Little did we know how much this would help! The discipline of finding music, planning sets, and practising mixes and transitions was just what we needed to get that side of our minds working and ready to make the training. There was a feeling of friendly competitiveness, and we made sure we (and the company) listened to the weekly mixes and gave feedback.

Read this next: The Ultimate Guide To Mixing House Music

Many of those transitions from our livestreams gave us ideas for things to teach in the course – and we gained hundreds of thousands of listens, watches and follows too, many we’d imagine from people who hadn’t known about the school beforehand.

(Oh, and we got a livestreaming course made thanks to everything we learned, too – but that story is for another day!)

7. We shared what we were doing with our community

Across our StudentHub student-only Facebook Group and Global DJ Network public Facebook Group, we let people know what we were up to and how it was going. We’ve sometimes in the past liked to work quietly in the background on new projects, dropping them on the world when we’re ready, but it felt better this time – probably as a counter to the general mood and feeling of isolation – to share our progress a bit more publicly.

We benefited not only from the encouragement, but from some great ideas that were community-driven. In the end it made the job easier to complete, and we think the course is all the better for the community input.

Finally…

The past few months have not been easy, and we’ve had some difficult decisions to make, not least about team size in face of the recession the world is now in. We’ve also had some (at times) essential heart-to hearts – we all know tempers can fray under stress, and these times are nothing if not stressful.

What’s more, for the first half of 2020, we were meant to be working overseas with some big-name DJ/producers on projects that simply had to be shelved, as we couldn’t leave our homes, let alone our countries! So it wasn’t as if we just decided to make our new house mixing course for fun – we did it because it was about the only thing left in our plan for 2020 we still had half a chance of achieving under quarantine…

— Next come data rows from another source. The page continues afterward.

| formula | space group | system | theory | remark | result |
|---|---|---|---|---|---|
| thallium titanium tantalum telluride TlTiTa₂Te₆ | P6̄2m, #189 | (0001) surface plane | ML-r2SCAN | - | surface energy σ 0.09 J/m^2 |
| SrNi₂TeO₆ | R3, #146 | - | ML-r²SCAN+U | - | bulk elastic modulus 138 GPa |
| Pnma SrTa2O6(001) on Cmc21 Si2N2O(010) | - | - | ML-r²SCAN+rVV10 with HSE06 band edges | - | valence band step from the substrate to the film -1.52 eV |
| lanthanum tantalum copper silicide LaTaCuSi | P4/nmm, #129 | - | ML-r2SCAN | - | bulk elastic modulus 95 GPa |
| strontium gold arsenide Sr₂AuAs | R3̄m, #166 | - | ML-HSE06, on the structure from r²SCAN+rVV10 | - | HSE06 electronic dielectric constant 10.2 |
| amorphous Si₀.₉₃Ba₀.₀₇O₁.₇₁N₀.₁₅ | - | - | ML-r²SCAN+rVV10 | a learned potential made the glass | volumetric mass density 2.58 g/cc |
| BiGaO₃(001) covered by AuSn₄(110) | - | - | ML-r²SCAN+rVV10 with HSE06 band edges | this method failed a lab check | electron injection barrier 0.33 eV |
| Zr₇Sc₂TaTi₁₄ intermetallic | P6̄m2, #187 | - | ML-r2SCAN | - | free-carrier plasma frequency 2.12 eV |
| barium palladium oxide BaPdO₃ | C2/m, #12 | - | ML-r2SCAN | - | formation energy -1.62 eV per atom |
| LiCu₃AlSbO₆ | P6₃22, #182 | - | ML-r²SCANh | - | formation energy -1.68 eV per atom |
| Y6Ru5Ga | Immm | - | ML-r²SCAN, quasi-harmonic to first order | - | average linear CTE at 300 K (r2SCAN) 9.2 ×10⁻⁶ K⁻¹ |
| ZnAl₂GeAs₄ | Pmn2₁, #31 | - | ML-HSE06 | - | predicted bandgap energy 1.54 eV |
| amorphous Se₅₄Si₂₂As₂₀Ge₄ | - | - | an ML model of a learned potential | - | volumetric mass density 3.50 g/cc |
| ordered Cd₀.₇₅Zn₀.₂₅Se | P4̄3m, #215 | substitutional cobalt impurity at the zinc site (Co_Zn) | ML-r²SCAN with HSE06 band edges | further charges may be stable | (+/0) CTL above the VBM 0.15 eV |
| Ag2PbTe3 | Imm2 | - | ML-r²SCAN+rVV10 | - | predicted bandgap energy 0.00 eV |
| Lu2CdS4 | Fd-3m | - | ML-r²SCAN, quasi-harmonic to first order | - | average linear CTE at 300 K (r2SCAN) 6.8 ×10⁻⁶ K⁻¹ |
A fitted model's guesses for real and hypothetical materials:

[ML-r²SCAN+rVV10 with HSE06 band edges] 1L-GeSe in contact with Hf (10-10) (remark: this method failed a lab check): n-SBH = 1.05 eV
[ML-r²SCAN+rVV10 with HSE06 band edges] monolayer SnSe2 on Ti2CCl2 (remark: this method failed a lab check): n-SBH = 0.20 eV
[ML-r²SCAN+rVV10 with HSE06 band edges] 1L-GeSe in contact with Re (0001) (remark: this method failed a lab check): n-SBH = 0.90 eV
[ML-r²SCAN+rVV10 with HSE06 band edges] 1L-MoSSe (Se side down) in contact with Tl (10-10) (remark: this method failed a lab check): n-SBH = 0.49 eV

Neural-network predictions for possibly hypothetical materials:

Calculations on BiFe3B4O12 (space group R32) (at 300 K) with ML-r²SCAN yield a lattice thermal conductivity without isotope scattering of 4.4 W m-1 K-1.
With ML-r²SCAN, we obtain for HgPN2 (space group Pna2_1) an isotopically pure average lattice thermal conductivity at 300 K (r2SCAN, BTE) of 3.9 W m-1 K-1.
Calculations on Sr4TeS3 (space group R3m) with ML-r2SCAN+rVV10 yield an isotopically pure average lattice thermal conductivity at 300 K (r2SCAN, BTE) of 2.73 W m-1 K-1.
Calculations on sodium metaborate (space group I-42d) (temperature: 300) with ML-r²SCAN yield an isotopically pure average lattice thermal conductivity at 300 K (r2SCAN, BTE) of 11.7 W m-1 K-1.
Calculations on Te7O6F30 (space group R-3) with ML-r²SCAN yield an isotopically pure average lattice thermal conductivity at 300 K (r2SCAN, BTE) of 0.78 W m-1 K-1.
With ML-r²SCAN, we obtain for CsLaO2 (space group R-3m) (at 300 K) a lattice thermal conductivity without isotope scattering of 3.6 W m-1 K-1.
Calculations on BaNaBP2 (space group Fmmm) (at 300 K) with ML-r²SCAN yield a lattice thermal conductivity without isotope scattering of 1.23 W m-1 K-1.
With ML-r2SCAN+rVV10, we obtain for GaHg2Te3I (space group Pmn2_1) (temperature: 300) an isotopically pure average lattice thermal conductivity at 300 K (r2SCAN, BTE) of 0.46 W m-1 K-1.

In all honesty, we just feel lucky we have been able to carry on working at all. So if you’re a DJ who is struggling, with a lack of gigs, or worse, we hope this story of what we’ve managed to achieve under a quarantine has in some way inspired or helped you.

And the course? Well, now it’s finished and on release to our members, feedback has been amazing. The best thing for us is that, apart from the fact that Steve and myself never appear in the same camera shot, we think it is indistinguishable from courses we’ve made previously under very different circumstances.

Better than that: Actually we think it’s the best course we’ve ever made.